Money - Generations X&Y

Here is a great link to an article in Adelaide Now (of all places) about finance and Gen Y & X!

Let me inspire both generations to read this: Generation Y language:
Learn how to save money so you can buy things you want... Generation X language:
Examine your financial future - time is running out!


Wednesday, January 5, 2011

Family Stickers

How do you identify a gen X female driver…?

They have MyFamily stickers that show off their perfect family. Not that it would ever be societal ideals of the perfect family (that which was the nuclear two parent and two children). It would be their choice and it would be the best. Elements of brag-ability include having more than four (4) children in the My Family sticker brood; winning the most-talented family competition or my favourite, a single person with dogs, cats, birds, I think I even saw a reptile…
Apparently this phenomenon, which was started by a mum on the Gold Coast and now embarking on global domination, is akin to Facebook for you car.
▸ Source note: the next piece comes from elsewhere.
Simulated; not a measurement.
{"step": "Ta(NH)Cl* → TaNCl* + H*", "face": "ε-TaN(10-11)", "about": "Part of a network of reactions for the thermal atomic layer deposition of TaN on itself. The slab was cut from the crystal at rev-vdW-DF2's lattice (a = 5.210, c = 2.913 Å), and is 9.2 Å thick, with its lowest 58% of atoms held and N outermost. In rev-vdW-DF2 it had the lowest surface energy of 12 endings with the film's own formula, of 4 low-index faces that aren't polar, each in its smallest cell. In rev-vdW-DF2's tests of this slab with Cl, CO and an adatom, a finer k-mesh than the energies' moved an energy of adsorption by up to 0.02 eV (0.7%), a wider cell (where the site was the same) by 0.006 eV (0.3%), and more held layers by 0.03 eV (1.1%), where the percentages are of those energies' mean size. Vibrations are taken on a rigid slab, so by the reduced mass the stretch of a bond to one of its N, other than H's, can be a quarter or more too low. The film is taken to be this form of the crystal, though it may grow in another, or be amorphous.", "method": "Plane-wave PAW DFT in our DFT code. rev-vdW-DF2 made the structures and vibrations, from starts that learned potentials proposed, and r²SCAN+rVV10, optB88-vdW and RPBE are single points on those structures. optB88-vdW is close kin to rev-vdW-DF2, so their agreement shows little, and RPBE has no dispersion, so it binds large fragments too weakly. A star marks what is adsorbed. Each fragment is alone in its cell on a clean face, where a film that grows is crowded and rough. Energies are electronic, with no zero-point energy unless they say so. The slab is Ta48N48, with its lowest 56 atoms held, in a cell of 1.12 nm² by 25 Å, with a dipole correction. Its k-mesh is 2×2 shifted for structures and 3×3 shifted for energies, which are extrapolated from a Gaussian smearing of 0.2 eV. Each energy had a search for lower electronic states. rev-vdW-DF2's also tested for a magnet, and the other methods have spin only where it found one. Reactants and products are each at their lowest found, and apart, from runs that aren't among those timed here. Atoms count as bonded within 1.22 times the sum of their covalent radii plus 0.1 Å, and hollows of different stacking aren't told apart.", "search": "The learned potential PET-MAD began 18 scans and 40 guesses with the bonds half made, and refined the lowest, which it also tried at 24 other places. Another learned potential climbed from 32 copies of the lowest tops. DFT tried 2 of the lowest paths, and a lower one may exist. Moves between sites and conformers are taken to be faster than the step. One calculator jumped between all these structures, which is the likely cause of any warning on its trajectory's energy.", "known_errors": ["Against 15 barriers of small molecules on Ru, Rh, Ir and NiAl, derived from measurements (three are those of functionals that match molecular beams, one of them RPBE), the mean absolute error was 0.41 eV (46% of the mean size) in rev-vdW-DF2, 0.50 (55%) in r²SCAN+rVV10, 0.35 (39%) in optB88-vdW and 0.16 (18%) in RPBE. On average rev-vdW-DF2 put the 7 from the gas 0.56 eV (77%) too low, the 5 splittings on the surface 0.29 eV (31%) too low and the 3 recombinations 0.28 eV (22%) too high. In rev-vdW-DF2, 29 differences between them of over 0.2 eV (0.87 on average) were 58% off, and 86% had the right sign. So rev-vdW-DF2 missed our pass mark (0.2 eV and 25%, with differences under 50% off and 85% right in sign). RPBE met it. Trends between faces are barely tested. No measured case had a halogen, a precursor or a large ligand, or was on Mo or a silicide.", "In all 26 whole reactions that were checked against tabulated enthalpies (of metal halides, carbonyls and RuO₄), all four methods put the way from the gaseous precursor to the film too far uphill, by a mean 1.6 to 1.9 eV a molecule (47% to 57% of the mean size). Their spread doesn't show this error, and how it's shared among the steps is unknown.", "A random 162 steps were searched again on PET-MAD alone, about three times as hard and from another seed. In rev-vdW-DF2 its top was over 0.1 eV lower (about 14% of a typical barrier) in 24, and that much higher in 11. Only 10 of the lower ones were converged saddles that lead to the products, and those were at most 0.5 eV lower.", "As a test of the program alone, VASP made r²SCAN+rVV10 single points on the same structures for 83 steps of smaller fragments without spin. Its barriers differed from our DFT code's by a mean 0.003 eV (0.5% of their mean size), and by at most 0.01."], "outcome": "The top is a saddle that was converged on DFT's forces, with a negative curvature along its mode. DFT relaxations from its two sides gave the structures before and after it.", "top_above_the_reactants_eV": {"rev-vdW-DF2": 0.76, "r²SCAN+rVV10": 0.84, "optB88-vdW": 0.86, "RPBE": 0.95, "range": "0.19 eV, 22% of their mean size (0.10 eV without RPBE)"}, "reaction_energy_eV": {"rev-vdW-DF2": -0.71, "r²SCAN+rVV10": -0.7, "optB88-vdW": -0.67, "RPBE": -0.52, "range": "0.19 eV, 29% of their mean size (0.04 eV without RPBE)", "signs": "agree"}, "rates": {"about": "By transition-state theory, at kT/h over the highest in free energy of the top and the two sides, with no tunnelling, diffusion or count of equivalent paths. Where two fragments meet, a constant is per site, and is to be multiplied by both coverages. The adsorbate's atoms vibrate harmonically on a rigid slab, with imaginary modes and those under 50 cm⁻¹ raised to that, which understates the entropy of what is loosely bound.", "°C": [200, 300, 400], "forward": {"rev-vdW-DF2_zero_point_change_to_the_top_eV": -0.15, "rev-vdW-DF2_prefactor_over_the_top_at_300_°C_per_s": "6.0e+12", "log10_rate_constant_per_s": {"rev-vdW-DF2": [6.2, 7.4, 8.2], "r²SCAN+rVV10": [5.3, 6.6, 7.6], "optB88-vdW": [5.1, 6.5, 7.4], "RPBE": [4.2, 5.7, 6.8], "range": [2.0, 1.7, 1.4], "range_without_RPBE": [1.1, 0.9, 0.8]}}, "backward": {"rev-vdW-DF2_zero_point_change_to_the_top_eV": -0.06, "rev-vdW-DF2_prefactor_over_the_top_at_300_°C_per_s": "1.0e+13", "log10_rate_constant_per_s": {"rev-vdW-DF2": [-2.1, 0.6, 2.5], "r²SCAN+rVV10": [-2.9, -0.1, 1.9], "optB88-vdW": [-2.8, 0.0, 2.0], "RPBE": [-2.1, 0.5, 2.4], "range": [0.8, 0.7, 0.6], "range_without_RPBE": [0.8, 0.7, 0.6]}}}, "in_rev-vdW-DF2": {"apart": {"Ta(NH)Cl*": "Ta to 1 N and 4 Ta; N to 2 Ta", "TaNCl*": "Ta to 2 N and 4 Ta; N to 2 Ta", "H*": "H to 2 Ta"}, "along_the_path": {"before": {"eV_against_the_top_on_the_structures_mesh": -0.57, "parting_N3–H4_Å": 1.02, "bonded": "Ta to 2 N and 4 Ta; N to 2 Ta"}, "top": {"eV_against_the_top_on_the_structures_mesh": 0.0, "parting_N3–H4_Å": 1.3, "bonded": "Ta to 2 N and 4 Ta; N to 2 Ta; H to 1 Ta"}, "after": {"eV_against_the_top_on_the_structures_mesh": -1.07, "parting_N3–H4_Å": 2.37, "bonded": "Ta to 2 N and 4 Ta; N to 2 Ta; H to 2 Ta"}}, "at_the_top": {"bonds_to_the_slab_Å": {"Ta1–N(s)": [1.98, 2.08], "Ta1–Ta(s)": [2.88, 2.98, 3.02, 3.52], "N3–Ta(s)": [2.22, 2.31], "H4–Ta(s)": [1.98]}, "own_bonds_Å": {"Ta1–Cl2": 2.31, "Ta1–N3": 1.92, "N3–H4": 1.3}, "bader_charge_e": 0.07, "bader_charges_e": {"Ta1": 2.0, "Cl2": -0.6, "N3": -1.32, "H4": -0.0}, "work_function_eV": {"clean": 4.28, "with_it": 4.59}, "d_band_centre_of_the_bonded_atoms_when_clean_eV": 0.95, "largest_move_of_a_slab_atom_Å": 0.2, "wavenumbers_cm-1": "1261i 48 56 112 161 174 337 375 418 669 917 1431", "structure_Å": "Ta1 0.00 0.00 1.05; Cl2 -0.35 0.79 3.20; N3 1.41 -1.29 0.84; H4 2.67 -1.46 0.55; Ta(s) -1.68 0.32 -1.27; Ta(s) 0.35 -2.38 -0.78; Ta(s) 0.28 2.93 -0.87; N(s) 0.40 0.89 -0.79; Ta(s) 2.53 0.21 -0.50; N(s) -1.25 -1.26 0.18"}}, "run_times": ["a search for a fragment's poses with the learned potential PET-MAD (100 atoms): 489 s on 16 vCPUs (AMD EPYC).", "a search for a step's saddles with the learned potential PET-MAD (100 atoms): 621 s on 16 vCPUs (Intel Xeon).", "rev-vdW-DF2 search for a saddle and its ends in our DFT code, with the learned potential PET-MAD choosing the steps (100 atoms): 2,007 s on 16 vCPUs (Intel Xeon).", "rev-vdW-DF2 relaxation of a slab in our DFT code (96 atoms): 72 s on 16 vCPUs (AMD EPYC).", "rev-vdW-DF2 single point on a slab in our DFT code, with a search for lower electronic states, 3 runs (96 to 100 atoms): 51 to 1,028 s each on 16 vCPUs (Intel Xeon).", "r²SCAN+rVV10 single point on a slab in our DFT code, with a search for lower electronic states, 2 runs (96 to 100 atoms): 514 to 752 s each on 16 vCPUs (Intel Xeon).", "optB88-vdW single point on a slab in our DFT code, with a search for lower electronic states, 2 runs (96 to 100 atoms): 78 to 109 s each on 16 vCPUs (AMD EPYC, Intel Xeon).", "RPBE single point on a slab in our DFT code, with a search for lower electronic states, 2 runs (96 to 100 atoms): 153 to 211 s each on 16 vCPUs (Intel Xeon).", "searches for saddles and their ends with a learned potential, and not DFT (100 atoms): 19 s on one shared H100.", "rev-vdW-DF2 force constants of an adsorbate by finite differences in our DFT code (100 atoms): 751 s on 16 vCPUs (Intel Xeon)."]}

Single mums and dads are using it as a dating tool at the school gate… or as a convenient way to judge each other. “Oh my” says Carol. “She has five kids… I wouldn’t want them around for a Saturday play date.” The other mothers titter with juicy delight as they admire their soccer-styled or piggy-tailed 1-2 children’s stickers on their own SUV.
More difficult to understand are the women whose children have actually left home or at least passed the age of eighteen and are clearly not impressed that their over-adoring parent has them portrayed as a six-year old with a tennis racket (a sport they haven’t played since they were…well… six years old!).
Gen Y trickster option: purchase a few for your Boomer father as a joke and act hurt if they refuse to put them on their Jeep.